Despite precarious bubble position, Boeheim maintains he doesn’t think about it
The SU head coach has reiterated time and time again that he doesn’t think about the NCAA Tournament and Syracuse’s potential standing in it until the field of 68 is released. This year SU presumably finds itself on the bubble again, with a 17-13 record but five wins at home against teams that will be in the Tournament or are on the bubble – Miami, Florida State, Wake Forest, Virginia and Duke.
There’s one more chance for a home win on Saturday against the Yellow Jackets, and two losses to a fellow bubble team would likely inflict significant damage on Syracuse’s Tournament hopes and force the Orange out of a first-round bye in the conference tournament.
Still, Boeheim insists on pondering only what his team can control.
“I don’t think about that, I’m not concerned about that,” Boeheim said regarding what’s at stake in Saturday’s game. “…We had five games in 15 days … What happens outside of that is not something we have any control of.”
Beyond Saturday, the ACC tournament will be one to remember — at least on paper
With the ACC potentially being the deepest conference in college basketball history when it comes to bids in the NCAA Tournament, next week’s five-day event in Brooklyn should be nothing short of entertaining.
Eleven teams are alive for berths in the field of 68, with eight already likely locks. Syracuse, Georgia Tech and Wake Forest could be playing for their inclusion in that group next week, and the Orange will hope to have better fortunes than the first time it visited the Barclays Center this season.
“We’re looking forward to playing in Brooklyn,” Boeheim said. “We played this year already. It should be a great tournament. We’ve got a great league and there will be great teams in New York.”
That Georgia Tech is in NCAA Tournament contention is a ‘modern miracle’
The Yellow Jackets, once picked to finish 14th out of 15 ACC teams, have reeled off enough wins to jump into the NCAA Tournament discussion.

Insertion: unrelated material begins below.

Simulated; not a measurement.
{"formula": "Y3Mg3PtGe2", "space_group": "P-62m", "property": "plasma frequency and Fermi velocity", "method": {"name": "r²SCAN", "program": "The DFT code and BoltzTraP2 26.3.1", "known_error": "In our tests on 28 metals, its plasma frequencies missed the measured ones by 13% in the median and were mostly too high, most of all in the magnets Fe and FeSn, at 1.7 and 2.6 times the measured."}, "notes": ["BoltzTraP2 interpolated the bands from 252 irreducible k-points. The sums over the Fermi surface are at 300 K, without spin–orbit coupling. The plasma frequency is Drude's, unscreened. All electrons are taken to have one mean free path λ, which isn't calculated. Correlations that make electrons heavier are left out."], "structure": {"cell": {"a": 7.262, "c": 4.262}, "sites": [["Y", "3f", 0.4133, 0, 0], ["Mg", "3g", 0.7614, 0, 0.5], ["Pt", "1a", 0, 0, 0], ["Ge", "2d", "1/3", "2/3", 0.5]], "relaxed_in": "r²SCAN", "starting_structure": "a guess, made by putting other elements into another crystal's structure, and relaxing or resizing it with learned potentials"}, "values": {"plasma_frequency_eV": 2.35, "rms_fermi_velocity_1e5_m_per_s": 3.91, "resistivity_times_mean_free_path_1e-16_ohm_m2": 39.6, "lowest_plasma_frequency_eV": 1.74, "highest_plasma_frequency_eV": 3.24, "resistivity_times_mean_free_path_along_best_axis_1e-16_ohm_m2": 24.9, "resistivity_times_mean_free_path_along_worst_axis_1e-16_ohm_m2": 56.1}, "ground_state": {"method": "r²SCAN", "program": "dft", "energy_above_hull_meV_per_atom": 0, "magnetic_order": "none"}, "notes_on_the_results": {"notes": ["The plasma frequency is 1.74 eV in the ab plane and 3.24 along c, with a root mean square of 2.35. On their own k-mesh, these sums have 0.30 states per eV and atom at the Fermi level.", "The resistivity times λ is 56.1 × 10⁻¹⁶ Ω m² in the ab plane and 24.9 along c, with a harmonic mean of 39.6."]}, "run_times": {"this_property": ["r²SCAN single point with band energies (9 atoms, 324 k-points, bands at 48 k-points): 19 s on 4 vCPUs (AMD EPYC).", "r²SCAN single point with band energies, 4 runs (9 atoms, 324 k-points): from 15 s (bands at 252 k-points) to 22 s (bands at 108 k-points) on 16 vCPUs, summing to 71 s.", "BoltzTraP2, band interpolation and Boltzmann transport, 3 runs (9 atoms, 5 bands): from 4 s (48 irreducible k-points) to 5 s (252 irreducible k-points) on 4 vCPUs (AMD EPYC), summing to 14 s.", "Together these used 21 vCPU-minutes."]}}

Pastner, formerly at the helm of Memphis and in his first year at Georgia Tech, inherited a team with not a single player who averaged more than 5.0 points per game last season. Georgia Tech won eight conference games a year ago, but when Pastner took over in April, he was told by coaches in the league that this was a rebuilding year.
“‘You’re not winning a game in the ACC,’” Pastner was told. “‘You’re not winning. If you do, you’ve got to be prepared to go winless in your first two years. Prepare to go winless in 20 games.’”
But a 75-63 upset over North Carolina in December, followed by a 22-point rout of No. 6 Florida State last month, pushed the Yellow Jackets to the middle of the conference pack. A few days later, they beat No. 14 Notre Dame on a buzzer-beating layup. The unranked Yellow Jackets, who beat Syracuse 71-65 at home on Feb. 19, are now in NCAA Tournament contention. Georgia Tech is an inexperienced team with little depth that could punch a ticket to its first NCAA Tournament since 2010 if it beats Pittsburgh on Tuesday or Syracuse on Saturday.
Pastner said he thinks if Georgia Tech gets a victory this week, it deserves a spot in the Tournament. The Yellow Jackets need to play near-flawless basketball to notch an eighth conference victory, he said. Despite a scoring average of only 68 points per game — 292nd in all of NCAA — GT ranks 20th in field-goal percentage defense. SU shot only 35.7 percent from the field in the teams’ previous meeting.
It’s that defense that has allowed Georgia Tech to stay with top teams in the conference and poke into Tournament discussion with two regular-season games left.
“That we’re even mentioned or even talking about being .500 in probably the greatest year this league has ever had,” Pastner said, “I literally think it’s a modern miracle.”